Thursday, April 19, 2012

Review: The Shining

No, not that 'Shining'. The other 'Shining'. The 1997 TV miniseries that Stephen King made because he didn't feel that Kubrick did justice to his source material. Remember that one? With Rebecca de Mornay and one of 'My Two Dads'?

Yeah, it didn't exactly eclipse the Kubrick version, did it? Which is, in theory, odd, because King kind of had a point about the movie. Kubrick strips out a lot of the fascinating material about the hotel's history, removes most of Jack's backstory and makes him a cartoonish brute instead of the richly nuanced tragic character of the novel, and reduces the apocalyptic ending to "Jack Nicholson freezes to death in a hedge maze while wearing one of the most embarrassing facial expressions known to man." It doesn't feel like it'd be that hard to do a better job of adapting the book, especially when given the extra time needed both to fill in the extra plot details and allow the tension to build like it did in the book.

But that doesn't take into account the enormous talent of Stanley Kubrick. For all that the novel works brilliantly, it works the same way that all of King's prose works--as an introspective character study. King is brilliant at getting inside his characters' heads, which is why his stories are so damned hard to adapt. Very little of what goes on is expressed through the dialogue, or even the events; it's all about the way people think. Kubrick was one of the few people who could let that out through tiny, almost unnoticed nuances of facial expression and body language (witness Wendy Torrance's explanation of Danny's old injury to the doctor, which has at least three layers of meaning to it from both actresses) and through spectacular camerawork that made otherwise boring infodump scenes watchable as pieces of sheer visual poetry.

For something like the remake to work, you would need a director as talented as Kubrick, or at least nearly as talented as Kubrick, but one whose vision was more in line with King's. Frank Darabont, who's directed several great King adaptations, would have been an excellent choice...so would Sam Raimi, who actually makes a cameo in the miniseries as a gas station attendant. But instead we got Mick Garris, a director mainly known for some 'Amazing Stories' episodes and the equally uninspired mini-series adaptation of 'The Stand'. It's probably a little unfair to say that King bet on the wrong horse here, but it's hard not to notice how little passion Garris gets out of any of the actors here.

And without that level of intensity and commitment in the performances, and without Kubrick's flair for the visuals, it's hard not to notice how damn slow and talky this story is. It really is a story about three people in a hotel having long conversations with each other, and Garris' direction leeches what drama there is out of that. He's not helped by King's teleplay, which makes all of the unspoken subtext into explicit text ("Listen to yourself! You sound just like your dad!") But he also doesn't do much to make the intense moments genuinely intense.

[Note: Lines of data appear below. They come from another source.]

Computed properties of Zr2NbMoS8 (Imm2)

The starting structure is that of MoS2 (P6_3/mmc), with 1/2 of the Mo replaced by Zr and 1/4 of the Mo replaced by Nb in one ordered arrangement.

How was it computed?
We optimised the atoms and lattice with plane-wave r2SCAN+D3(BJ) in our DFT code, keeping the symmetry. We then ran optPBE-vdW (VASP) on the result. For comparison we relaxed it with the hybrid HSE06+D3(BJ) (our DFT code) and rVV10 (our DFT code).

Computing times, on virtual CPUs of a shared AMD EPYC server
Method | k-points | One run
r2SCAN+D3(BJ) (our DFT code) | 9×9×9 | 2.6 min on 2 CPUs
r2SCAN+D3(BJ) (VASP) | 9×9×9 | not given
rVV10 (our DFT code) | 9×9×9 | 2.8 min on 1 CPU
optPBE-vdW (VASP) | 9×9×9 | not given
r2SCAN+D3(BJ)-ATM (our DFT code) | 9×9×9 | 2.9 min on 1 CPU
HSE06+D3(BJ) (our DFT code) | 9×9×9 | 3.9 min on 16 CPUs
One run is the wall time to compute the 12-atom cell from scratch, at fixed geometry with those k-points, plus any analysis of its bands, orbitals and charges, which differs between methods.

The formation energy's elemental references include the S8 molecule. HSE06+D3(BJ) (our DFT code): In tests on layered crystals, this functional made a layer's own lattice about 1% too small, and put the layers about 3% too close. HSE06+D3(BJ) tends to make a metal's bands too wide and its moments too large, so a GGA is often nearer to measurement. optPBE-vdW is a nonlocal van der Waals functional whose exchange was fitted to molecular dimers. The density of states is a broadened average over interpolated bands, and can be 20% or more from the value at the Fermi level itself.

Where are the atoms?
The crystal is orthorhombic (Imm2). Its primitive cell in POSCAR format:
Zr2NbMoS8
1.0
-3.4105 0 0
0 0 -5.91
1.7053 -12.2391 -2.955
S Zr Nb Mo
8 2 1 1
Direct
0.9396 0.7312 0.8792
0.314 0.0133 0.628
0.0604 0.6104 0.1208
0.1831 0.1604 0.3662
0.4384 0.2207 0.8768
0.8169 0.5266 0.6338
0.5616 0.0975 0.1232
0.686 0.6413 0.372
0.745 0.9238 0.49
0.255 0.4137 0.51
0 0.3268 0
0.5 0.8343 0

What does the calculation predict?
Method | Formation energy (eV/atom) | Volume per atom (Å³) | Density of states within 0.4 eV of E_F (states/eV per atom)
r2SCAN+D3(BJ) | −1.360 | 20.56 | 0.28
HSE06+D3(BJ) | −1.339 | 19.26 | 0.17
rVV10 | −1.236 | 21.08 | 0.35
optPBE-vdW | n/a | n/a | 0.34

It has no band gap in r2SCAN+D3(BJ), and the states at the Fermi level are mainly Mo d, Nb d and S p. It has none in HSE06+D3(BJ) either. The tight-binding model GFN1-xTB disagrees on the density of states within 0.4 eV of E_F, giving 0.58 states/eV per atom.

The actors try gamely. Steven Weber is better at playing Jack when he's being a sympathetic father, but he falls back on his sitcom habits when he's trying to play a crazy monster. The net result is something like watching Fred Flintstone devolve into madness. Rebecca de Mornay works hard at her role, but she's saddled with most of the worst dialogue. And Courtland Mead...well, let's just say that it's hard to find genuinely great child actors, and that you'd need one to play this part, and leave it at that.

There are other things I could question--the odd emphasis on AA that wasn't in the book, the decision to render the hedge animals in unconvincing CGI, the decision to make the whole thing as a broadcast television miniseries when one of King's greatest strengths as a writer is the way he turns profanity into an almost mellifluous poetry...but really, I don't think that Garris could have done any better with a better screenplay or better actors. There is, I maintain, a genuinely great version of 'The Shining' yet to be made that bears no resemblance to Kubrick's version...but this is not it.

1 comment:

magidin said...

Steven Weber was one of the two brothers in "Wings", not one of "My Two Dads" (Paul Reiser and Greg Evigan).